2

I have a relatively large NumPy array (nearly 300k rows and 20+ columns, though most values are 0) for which I need to compute a distance matrix using scikit-learn's pairwise_distances function.

Unfortunately, this process runs into a memory error unless I convert the input array to a sparse matrix. SciPy offers many sparse matrix classes and I do not know which one is best for this particular situation.

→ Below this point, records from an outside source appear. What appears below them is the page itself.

Machine-learning estimates, not calculations

surrogate hybrid DFT (HSE06) run on cubic Sc2O3 [Ia-3], Al on Sc's site next to a vacancy of Sc (remark: shallow levels aren't counted) finished: (+/0) charge transition level above the VBM = 1.04 eV
ML-predicted hybrid DFT (HSE06) run on Si, pair made of manganese at an interstitial site and a substitutional platinum atom (Mn(i)–Pt(Si)) (remark: shallow levels aren't counted) finished: (2+/+) charge transition level above the VBM = 0.04 eV
surrogate hybrid DFT (HSE06) run on theta-Al2O3 [C2/m], interstitial Co next to interstitial Cu (remark: shallow levels aren't counted) finished: (4+/3+) charge transition level above the VBM = 1.6 eV
estimated hybrid DFT (HSE06) run on monoclinic HfO2 [P21/c], In on Hf's site next to Y on Hf's site (remark: shallow levels aren't counted) finished: (0/2-) charge transition level above the VBM = 1.13 eV
estimated hybrid DFT (HSE06) run on alpha-quartz SiO2 [P3221], pair made of magnesium on the silicon site and barium on the silicon site (MgSi–BaSi) (remark: shallow levels aren't counted) finished: (0/-) charge transition level above the VBM = 3.06 eV
ML-estimated hybrid DFT (HSE06) run on AlN, pair made of lithium at an interstitial site and germanium on the aluminum site (Li(i)–Ge(Al)) (remark: shallow levels aren't counted) finished: (0/-) charge transition level above the VBM = 5.43 eV
estimated hybrid DFT (HSE06) run on 3C-SiC [F-43m], pair made of a native carbon interstitial and lithium on the silicon site (C(i)–Li(Si)) (remark: shallow levels aren't counted) finished: (0/-) charge transition level above the VBM = 1.79 eV
estimated hybrid DFT (HSE06) run on ZrHfO4 [Pc], pair made of hydrogen at an interstitial site and antimony on the zirconium site (H(i)–Sb(Zr)), an ordered alloy (remark: shallow levels aren't counted) finished: (0/-) charge transition level above the VBM = 4.42 eV
ML-estimated hybrid DFT (HSE06) run on ZrSiO4 [I41/amd], N on O's site next to interstitial Li (remark: shallow levels aren't counted) finished: (5+/2+) charge transition level above the VBM = 0.82 eV
surrogate hybrid DFT (HSE06) run on cassiterite (SnO2), pair made of cobalt at an interstitial site and gallium on the tin site (Co(i)–Ga(Sn)) (remark: shallow levels aren't counted) finished: (2+/+) charge transition level above the VBM = 0.96 eV
surrogate hybrid DFT (HSE06) run on beta-Ga2O3 [C2/m], pair made of potassium at an interstitial site and molybdenum on the gallium site (K(i)–Mo(Ga)) (remark: shallow levels aren't counted) finished: (3+/2+) charge transition level above the VBM = 1.69 eV
ML-hybrid DFT (HSE06) run on alpha-SnO [P4/nmm], Ga on Sn's site next to Mg on Sn's site (remark: shallow levels aren't counted) finished: (+/-) charge transition level above the VBM = 0.14 eV
estimated hybrid DFT (HSE06) run on Si2N2O [Cmc21], As on N's site next to N on O's site (remark: shallow levels aren't counted) finished: (+/0) charge transition level above the VBM = 2.25 eV
estimated hybrid DFT (HSE06) run on baddeleyite (ZrO2), pair made of tantalum on the zirconium site and phosphorus on the zirconium site (TaZr–PZr) (remark: shallow levels aren't counted) finished: (2-/3-) charge transition level above the VBM = 4.95 eV
ML-predicted hybrid DFT (HSE06) run on ZnGaInO4 [P2/m], pair made of a vacant zinc site and tantalum on the zinc site (VZn–TaZn), an ordered alloy (remark: shallow levels aren't counted) finished: (3+/2+) charge transition level above the VBM = 0.05 eV
ML-predicted hybrid DFT (HSE06) run on β-Si3N4, pair made of titanium on the silicon site and potassium on the silicon site (TiSi–KSi) (remark: shallow levels aren't counted) finished: (3-/4-) charge transition level above the VBM = 5.26 eV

I found an SO answer that favors CSR or CSC, but I am unclear which one would be best to compute a distance matrix. Any suggestions are welcome!

Community
  • 1
  • 1
Gyan Veda
  • 6,309
  • 11
  • 41
  • 66
  • A distance matrix isn't sparse. Well, I suppose it could be sparse if you have a lot of duplicate points, but that is very rarely ever the case. – jme Dec 01 '14 at 19:38
  • The input array, not the distance matrix, is the one that I want to transform to a sparse matrix. – Gyan Veda Dec 01 '14 at 19:41
  • Ah, I see. But even then, the resulting distance matrix will have `n` choose 2 entries, which (for `n`=300,000) most certainly won't fit into memory. So converting the input array to a sparse array won't help much, I think. – jme Dec 01 '14 at 19:44
  • If you want to want to compute statistics over the pairwise distances, it might not make sense to keep the entire array in memory anyways. What are you doing with this matrix? – Hooked Dec 01 '14 at 19:51
  • The distance matrix will be an input to scikit-learn's `silhouette_score` function, which evaluates a clustering solution. I precompute the distance matrix because `pairwise_distances` can be parallelized, whereas `silhouette_score`, which computes a distance matrix in the background, cannot. – Gyan Veda Dec 01 '14 at 19:54

1 Answers1

2

CSR is ordered by rows, CSC is ordered by columns. So accessing rows would be faster with CSR and accessing columns would be faster using CSC. Since sklearn.metrics.pairwise.pairwise_distances uses as input, X, where the rows are instances and columns are attributes, it will be accessing rows from the sparse matrix. Hence it might be more efficient to use CSR.

Sid
  • 5,662
  • 2
  • 15
  • 18